Requesting nodes by numbers and their names in SGE

Jayavant picture Jayavant · Jun 22, 2012 · Viewed 19.1k times · Source
  1. How to request the number of nodes (not procs), while job submission in SGE?

    for e.g. In TORQUE, we can specify qsub -l nodes=3

  2. How to request the nodes by their names in SGE?

    for e.g. In TORQUE, we can do this by qsub -l nodes=abc+xyz+pqr, where abc, xyz and pqr are hostnames

    For single hostname, qsub -l hostname=abc it works. But how do I delimit multiple hostnames in SGE?

Answer

Daniel picture Daniel · Jul 10, 2012

Requesting the number of nodes with Grid Engine is done indirectly. When you want to submit a parallel job then you have to request a parallel environment (man sge_pe) together with the amount of slots (processors etc) like qsub -pe mytestpe 12...

Depending on the allocation_rule defined in the parallel environment (qconf -sp mytestpe) the slots are distributed over one or more nodes. If you have a so called fixed allocation rule where you just add a certain number as allocation rule like 4 (4 slots per host) it is easy. If you like one host just submit with -pe mytestpe 4 if you want 10 nodes just submit with -pe mytestpe 40.

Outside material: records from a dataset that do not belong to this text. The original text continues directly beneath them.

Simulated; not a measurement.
{"formula": "Ce2AcNpO8", "space_group": "Pmmm", "property": "effective masses", "method": {"name": "r²SCAN without spin–orbit coupling or phonons, as the bare bands' conductivity masses, averaged over each edge's carriers at 300 K", "program": "The DFT code and BoltzTraP2 26.3.1"}, "notes": ["A carrier's mass is the harmonic mean over directions.", "The distance to the next band is the least at one k-point, among the states within 0.1 eV of the edge.", "The moments are held in their order, which a real crystal may have lost at 300 K. Another order, even of nearly the same energy, can halve or double a heavy mass.", "In reality an actinide's 5f bands are much changed by spin–orbit coupling and by correlation, which are left out, so the figures for any edge that is made of them are only a rough guide.", "The remaining notes are on the crystal's structure and ground state.", "A partly filled 5f shell has several states in r²SCAN, and a calculation can end in one that is up to 0.1 eV per atom above the lowest, with another gap and another ranking of the magnetic orders.", "The ground state's moments on neptunium are the spins alone, without the orbital moments that spin–orbit coupling brings. The real moments on neptunium, and their order, may be quite different, or they may vanish.", "r²SCAN puts the filled 5f levels of neptunium too high and the empty ones too low, so the real gap may be much wider than r²SCAN's, as it was by 1.5 to 2 eV in our tests of three dioxides.", "With spin–orbit coupling a gap in r²SCAN is usually too narrow, so it needn't be nearer the real one than the gap without.", "r²SCAN can choose the wrong magnetic order, or give one to a crystal that really has none."], "caution": "Some of these results are doubtful; see the notes after them.", "structure": {"cell": {"a": 4.039, "b": 5.513, "c": 7.585}, "sites": [["Ce", "2q", 0, 0, 0.2567], ["Ac", "1f", 0.5, 0.5, 0], ["Np", "1h", 0.5, 0.5, 0.5], ["O", "2m", 0, 0.2287, 0], ["O", "2n", 0, 0.2602, 0.5], ["O", "4v", 0.5, 0.2478, 0.2808]], "relaxed_in": "r²SCAN", "starting_structure": "a calculated one from the Alexandria database"}, "values": {"electron_mass_mₑ": 7.0, "electron_masses_by_direction_mₑ": {"along b": 5.8, "along c": 6.2, "along a": 10}, "electron_density_of_states_mass_mₑ": 5.0, "effective_density_of_conduction_states_at_300_K_per_cm3": 2.8e+20, "distance_to_the_next_conduction_band_of_its_spin_eV": 0.0, "hole_mass_mₑ": 31, "hole_masses_by_direction_mₑ": {"along b": 24, "along c": 34, "along a": 43}, "hole_density_of_states_mass_mₑ": 16, "effective_density_of_valence_states_at_300_K_per_cm3": 1.6e+21, "distance_to_the_next_valence_band_of_its_spin_eV": 0.18}, "ground_state": {"method": "r²SCAN", "program": "dft", "energy_above_hull_meV_per_atom": 51, "magnetic_order": "antiferromagnetic"}, "notes_on_the_results": {"notes": ["The gap of these bands, 0.88 eV, is well under HSE06's, 2.83, so their edges may be other states than the real ones, or have other shapes.", "The conduction band may be cerium's 4f, which r²SCAN misplaces.", "The magnetic cell is twice as large as the crystal's primitive cell. That folds the bands, so the next band can be the same one, brought from another wavevector.", "The remaining notes are on the crystal's structure and ground state.", "The crystal's relaxation began in space group P2/m with 12 atoms in the primitive cell, and ended within 0.03 Å of the higher symmetry of space group Pmmm."], "on_the_method": {"known_error": "We have no test on magnets or on bands as narrow as its electrons' and holes', whose masses depend strongly on the functional, and whose real carriers often hop as small polarons."}}, "run_times": {"this_property": ["r²SCAN single point with band energies, 7 runs (24 atoms, 128 k-points, spin-polarised): from 69 s (bands at 54 k-points) to 3.1 min (bands at 160 k-points) on 16 vCPUs (Intel Xeon), summing to 17 min.", "BoltzTraP2, band interpolation and Boltzmann transport (24 atoms, 50 bands, 153 irreducible k-points): 13 s on 4 vCPUs (Intel Xeon).", "Together these used 4.5 vCPU-hours."]}}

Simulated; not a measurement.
{"formula": "RbEu(SO4)2", "space_group": "C2/c", "property": "band gap and magnetic moments under pressure", "method": {"name": "r²SCAN, from cells of slightly less and more volume with the shape and atoms relaxed, at 0 K", "program": "dft", "known_error": "In our tests of r²SCAN on nine mostly stiff crystals without moments, the gap's dE/d ln V was on average 1.0 eV from the measured one and its dE/dP 7 meV per GPa, though a soft crystal's error per GPa can be many times that, and those tests say nothing of a magnet's slopes."}, "notes": ["The remaining notes are on the crystal's structure and ground state.", "r²SCAN puts Eu's filled 4f levels too high, which narrows the gap of a compound of divalent Eu or closes it, and its volume can be 5% too small. It also binds trivalent Eu too weakly, by about 0.6 eV for each Eu atom beyond its usual error, in our test against measurement.", "Beside the open 4f shell of trivalent Ce, Eu or Yb, the gap in r²SCAN usually opens at the 4f levels, and was 4 to 8 times too narrow in our tests on five oxides.", "r²SCAN can choose the wrong magnetic order, or give one to a crystal that really has none."], "caution": "Some of these results are doubtful; see the notes after them.", "structure": {"cell": {"a": 13.48, "b": 5.395, "c": 9.569, "beta": 102.47}, "sites": [["Rb", "4c", 0.25, 0.25, 0], ["Eu", "4e", 0, 0.1733, 0.25], ["S", "8f", 0.0867, 0.2655, 0.612], ["O", "8f", 0.0221, 0.1959, 0.9092], ["O", "8f", 0.1061, 0.4928, 0.1848], ["O", "8f", 0.1169, 0.2792, 0.4724], ["O", "8f", 0.1443, 0.0654, 0.7017]], "relaxed_in": "r²SCAN", "starting_structure": "a calculated one from the Materials Project"}, "values": {"gap_slope_with_pressure_meV_per_GPa": 20.9, "gap_slope_with_log_volume_eV": -0.66, "least_direct_gap_slope_with_log_volume_eV": -0.54, "log_moment_slope_with_log_volume": 0.07, "hydrostatic_bulk_modulus_GPa": 31.8}, "ground_state": {"method": "r²SCAN", "program": "dft", "energy_above_hull_meV_per_atom": 0, "band_gap_eV": 0.51, "magnetic_order": "ferromagnetic", "kind_of_order_is_decided_in_this_method": false}, "notes_on_the_results": {"notes": ["With 2% less and more volume (steps of 0.02 in ln V), and the shape and atoms relaxed, in the same magnetic order, the pressure changes by +0.68 and −0.59 GPa, which is a bulk modulus of 31.8 GPa. Each 1% of volume changes a by 0.58%, b by 0.16% and c by 0.25%, and the angles too.", "The r²SCAN gap changes by +12 meV when squeezed and by −15 meV when stretched, so dE/d ln V is −0.66 eV and dE/dP is 20.9 meV per GPa.", "The least direct gap changes by +11 meV when squeezed and by −11 meV when stretched, so its dE/d ln V is −0.54 eV and its dE/dP is 17.0 meV per GPa.", "The integral of the spin density's size, which is 0.53 μB per atom, changes by −0.14% when squeezed and by +0.14% when stretched, so d ln m/d ln V is 0.07. The net moment doesn't change.", "A slope of under 1 eV in the volume is within the method's error, so even its sign is unsure.", "The remaining notes are on the crystal's structure and ground state.", "Learned potentials relaxed some other structures of this formula and put them higher, and DFT didn't calculate them, so one may still be lower.", "Its Eu has a moment of about 6 μB, which marks it as trivalent, or nearly so. The real trivalent ion has no moment in its ground state, since its orbital moment, which is left out here, cancels its spin. r²SCAN also puts its one empty majority-spin 4f level at or just above the Fermi level, which closes any real gap or makes it far too narrow.", "The magnetic order is undecided, since the lowest states are too close to rank with confidence."]}, "run_times": {"this_property": ["r²SCAN relaxation in a fixed cell, 9 runs (24 atoms, 120 k-points, spin-polarised): from 30 s (2 steps) to 72 s (5 steps) on 16 vCPUs (AMD EPYC), summing to 7.4 min.", "r²SCAN single point with band energies, 3 runs (24 atoms, 120 k-points, bands at 43 k-points, spin-polarised): 29 to 31 s each on 16 vCPUs (AMD EPYC), summing to 89 s.", "Together these used 2.4 vCPU-hours."]}}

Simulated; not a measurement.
{"formula": "Pb2PaCl8", "space_group": "C2/m", "property": "magnetic ground state among collinear orders", "method": {"name": "r²SCAN+rVV10", "program": "dft", "known_error": "On compounds of Ce, Yb and the actinides in our tests, it told rightly whether a magnet has a net moment or is an antiferromagnet in 29 of 41, and gave moments to 30 of 43 that have no magnetic order. Its competing phases and elements may have used any of our builds. Put on one zero, their energies agreed within 0.13 meV per atom in nine of ten, but about one magnetic run in fifty ended in another state."}, "notes": ["The moments are spins alone, and a site's is that within a sphere whose radius is about 0.4 of its atom's shortest bond.", "The values with spin–orbit coupling rest on a further run, with no atom moved and the spins started along c. All the others leave it out.", "Few compounds of Pa have been made, so a missing competing phase is likelier than usual.", "A partly filled 5f shell has several states in r²SCAN, and a calculation can end in one that is up to 0.1 eV per atom above the lowest, with another gap and another ranking of the magnetic orders.", "The moments on protactinium are the spins alone, without the orbital moment, which opposes the spin and is usually as large or larger. The real moments on protactinium, and their order, may be quite different, or they may vanish.", "r²SCAN puts the filled 5f levels of protactinium too high and the empty ones too low, so the real gap may be much wider than r²SCAN's, as it was by 1.5 to 2 eV in our tests of three dioxides.", "The ground state's two gaps alone don't show whether spin–orbit coupling has inverted the bands.", "With spin–orbit coupling a gap in r²SCAN+rVV10 is usually too narrow, unless the bands are inverted, so it needn't be nearer the real one than the gap without."], "caution": "Some of these results are doubtful; see the notes after them.", "structure": {"cell": {"a": 13.495, "b": 6.53, "c": 7.684, "beta": 92.5}, "sites": [["Pb", "4i", 0.1406, 0, 0.5352], ["Pa", "2a", 0, 0, 0], ["Cl", "4i", 0.1879, 0, 0.9088], ["Cl", "4i", 0.3133, 0, 0.3982], ["Cl", "8j", 0.042, 0.2573, 0.2589]], "relaxed_in": "r²SCAN+rVV10", "starting_structure": "a calculated one from the Alexandria database"}, "values": {"magnetic_order": "ferromagnetic", "kind_of_order_is_decided_in_this_method": false, "net_moment_μB_per_formula_unit": 1.0, "magnetisation_T": 0.034, "site_moments_μB": {"Pa": 0.92}, "with_spin_orbit": {"sizes_of_spin_moments_μB": {"Pa": 0.85}, "net_spin_moment_μB_per_formula_unit": 0.93}, "without_it_on_the_same_k_points": {"sizes_of_spin_moments_μB": {"Pa": 0.92}, "net_spin_moment_μB_per_formula_unit": 1.0}, "list_of_orders": [{"order": "spins opposed in all of the Pa–Pa pairs at 6.53 Å, half at 7.50 Å and none at 7.68 Å", "energy_meV_per_magnetic_atom": -0.1}, {"order": "spins opposed in all of the Pa–Pa pairs at 6.53 Å, half at 7.50 Å and all at 7.68 Å", "energy_meV_per_magnetic_atom": 0.0}, {"order": "parallel spins", "energy_meV_per_magnetic_atom": 0}, {"order": "spins opposed in none of the Pa–Pa pairs at 6.53 Å, all at 7.50 Å and none at 7.68 Å", "energy_meV_per_magnetic_atom": 0.0}]}, "ground_state": {"method": "r²SCAN+rVV10", "program": "dft", "energy_above_hull_meV_per_atom": 110}, "notes_on_the_results": {"notes": ["By their coarse meshes of k-points, the list's energies can be several meV off.", "The lowest orders that were compared lie within 1 meV per magnetic atom of each other, so in this method the crystal would order only below about 10 K, if at all, unless other pairs of spins couple more strongly.", "The magnetic order is undecided, since the lowest states are too close to rank with confidence. One of them has opposed spins and no net moment, and the values are for another.", "No state is clearly lower than this one, of those found from 11 collinear starts. The list's distances and energies, per Pa, are from rougher runs with fewer k-points, on the structure relaxed from parallel spins. With the full k-points, and relaxed only where that promised a gain, the best other state lies 0.1 meV per Pa lower. That is so slight that parallel spins are shown by convention. The list leaves out further states, from 0.0 up."]}}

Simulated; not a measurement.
{"formula": "Rb2Pt(CN)4", "space_group": "Imma", "property": "Seebeck coefficient against doping and temperature", "of": {"carriers": "electrons"}, "method": {"name": "Boltzmann equation at a constant relaxation time, on HSE06's bands with spin–orbit coupling, as our own script fitted them to its levels and r²SCAN's", "program": "The DFT code and BoltzTraP2 26.3.1", "known_error": "In our only tests with gaps over 1 eV in r²SCAN, on three oxides and TiCoSb, whose gaps reach 2.2 eV, it fell short of all 14 measured coefficients, typically by a third."}, "notes": ["BoltzTraP2 interpolated the bands from 128 k-points that symmetry leaves distinct, and misses further points near the edges by about 1 meV.", "Each mass is that of one parabolic band with as many electrons and the same conductivity or Seebeck coefficient.", "While one sign of carrier conducts, the coefficient depends on how the relaxation time changes with energy, and not on its length. The second set of values has scattering in proportion to the density of states, which in doped crystals missed measurements by more, nearly always falling short, and sometimes had the wrong sign.", "Doping only moves the Fermi level in the static crystal's bands, which is crude at 10²¹ per cm³. Phonon drag and polarons are left out, and whether the crystal can be so doped or so heated isn't calculated.", "The remaining notes are on the crystal's structure and ground state.", "The gap in r²SCAN is typically 20 to 30% too narrow, by our tests.", "With spin–orbit coupling a gap in r²SCAN is usually too narrow, so it needn't be nearer the real one than the gap without."], "caution": "Some of these results are doubtful; see the notes after them.", "values": {"net_doping_per_cm3": [1e+18, 1e+19, 1e+20, 1e+21], "seebeck_coefficient_microvolt_per_K": {"300 K": [-479, -285, -126, -30], "600 K": [-593, -396, -213, -55], "900 K": [-648, -450, -257, -73]}, "seebeck_coefficient_with_scattering_by_density_of_states_microvolt_per_K": {"300 K": [-413, -221, -64, -56], "600 K": [-520, -324, -150, -82], "900 K": [-600, -403, -222, -99]}, "seebeck_coefficient_by_axis_microvolt_per_K": {"a": {"300 K": [-486, -293, -136, -33], "600 K": [-608, -411, -227, -59], "900 K": [-661, -463, -269, -77]}, "b": {"300 K": [-460, -265, -93, 28], "600 K": [-536, -338, -145, 29], "900 K": [-573, -374, -177, 17]}, "c": {"300 K": [-459, -264, -92, 27], "600 K": [-534, -337, -144, 28], "900 K": [-572, -374, -176, 15]}}, "conductivity_over_relaxation_time_1e18_per_ohm_m_s": {"300 K": [0.042, 0.42, 3.9, 30], "600 K": [0.037, 0.37, 3.6, 29], "900 K": [0.034, 0.34, 3.3, 29]}, "conductivity_over_relaxation_time_by_axis_1e18_per_ohm_m_s": {"a": {"300 K": [0.091, 0.91, 9.0, 85], "600 K": [0.089, 0.89, 8.8, 84], "900 K": [0.087, 0.87, 8.7, 82]}, "b": {"300 K": [0.018, 0.18, 1.5, 2.0], "600 K": [0.012, 0.12, 0.99, 2.0], "900 K": [0.0081, 0.08, 0.69, 1.9]}, "c": {"300 K": [0.016, 0.16, 1.3, 1.8], "600 K": [0.011, 0.11, 0.87, 1.7], "900 K": [0.0071, 0.07, 0.6, 1.7]}}, "fermi_level_above_the_conduction_band_bottom_eV": {"300 K": [-0.08, -0.01, 0.08, 0.28], "600 K": [-0.22, -0.1, 0.04, 0.29], "900 K": [-0.39, -0.21, -0.02, 0.29]}, "conductivity_mass_in_electron_masses": {"300 K": [0.67, 0.67, 0.72, 0.95], "600 K": [0.75, 0.76, 0.79, 0.96], "900 K": [0.83, 0.83, 0.85, 0.98]}, "seebeck_mass_in_electron_masses": {"300 K": [0.89, 0.91, 1.0, 1.0], "600 K": [1.1, 1.1, 1.2, 0.93], "900 K": [1.1, 1.1, 1.1, 0.83]}, "highest_power_factor_over_relaxation_time_1e10_W_per_m_K2_s": {"300 K": 8.0, "600 K": 19, "900 K": 28}, "doping_at_that_power_factor_per_cm3": {"300 K": 4e+20, "600 K": 3e+20, "900 K": 3e+20}, "seebeck_coefficient_at_that_power_factor_microvolt_per_K": {"300 K": -77, "600 K": -138, "900 K": -166}, "with_a_coefficient_of_at_least_100_microvolt_per_K": {"highest_power_factor_over_relaxation_time_1e10_W_per_m_K2_s": {"300 K": 6.8}, "doping_at_that_power_factor_per_cm3": {"300 K": 2e+20}, "seebeck_coefficient_at_that_power_factor_microvolt_per_K": {"300 K": -101}}, "gap_of_these_bands_eV": 3.27}, "structure": {"cell": {"a": 7.435, "b": 11.167, "c": 11.184}, "sites": [["Rb", "4a", 0, 0, 0], ["Rb", "4e", 0, 0.25, 0.7221], ["Pt", "4c", 0.25, 0.25, 0.25], ["C", "8g", 0.25, 0.0727, 0.25], ["C", "8i", 0.2373, 0.25, 0.0733], ["N", "8g", 0.25, 0.5315, 0.25], ["N", "8i", 0.2206, 0.25, 0.9699]], "relaxed_in": "r²SCAN", "starting_structure": "a measured one from the Crystallography Open Database"}, "ground_state": {"method": "r²SCAN", "program": "dft", "energy_above_hull_meV_per_atom": 0, "magnetic_order": "none"}, "notes_on_the_results": {"notes": ["The bands are r²SCAN's, corrected by a fit to HSE06's own levels at 36 k-points. Near the edges the fit misses a point that is left out of it by about 1 meV, on average.", "The bands have a gap of 3.27 eV, against a gap of 2.44 eV in r²SCAN with spin–orbit coupling.", "Within 0.3 eV of their bottom, the conduction bands have minima at the zone-boundary point k = (0, 0, 1) (one valley). Here k is in the reciprocal axes of the conventional cell. Valleys with a barrier of under 15 meV between them count as one.", "The values without an axis are for grains of all orientations side by side. It can conduct under 5% as well along b and along c as it does at best, so the coefficient there is of little use.", "The highest power factor is sought among the dopings of 10¹⁷ to 10²¹ per cm³ that give the coefficient the carriers' own sign, and leave the Fermi level within 0.5 eV of the gap. At 300 K its coefficient is under 100 μV/K in size, so the carriers' own conduction of heat would leave a poor thermoelectric."]}, "run_times": {"this_property": ["r²SCAN+SOC single point with band energies, 5 runs (22 atoms, 3×3×3 k-mesh): from 16 s (bands at 6 k-points) to 53 s (bands at 81 k-points) on 16 vCPUs (AMD EPYC), summing to 2.5 min.", "Gaussian-process model of a hybrid's correction to the bands, 3 runs: 1 s each on 4 vCPUs (AMD EPYC), summing to 3 s.", "HSE06+SOC single point with band energies, 4 runs (22 atoms, 16 k-points, light settings): from 72 s to 1.8 min (both of those: bands at 6 k-points) on 32 vCPUs (AMD EPYC), summing to 5.6 min.", "BoltzTraP2, band interpolation and Boltzmann transport (22 atoms, 5 bands, 128 irreducible k-points): 4 s on 4 vCPUs (AMD EPYC).", "BoltzTraP2, band interpolation and search for valleys (22 atoms, 5 bands, 128 irreducible k-points): 2 s on 4 vCPUs (AMD EPYC).", "Together these used 3.7 vCPU-hours."]}}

Node name can be requested by the -l h=abc. Since node names are RESTRINGS (regular expression strings) in Grid Engine you can create a regular expression for host filtering: qsub -l h="abc|xyz". You can also create host groups (qconf -ahgrp) and request so called queue domains (qsub -q all.q@@mygroup).

Daniel

http://www.gridengine.eu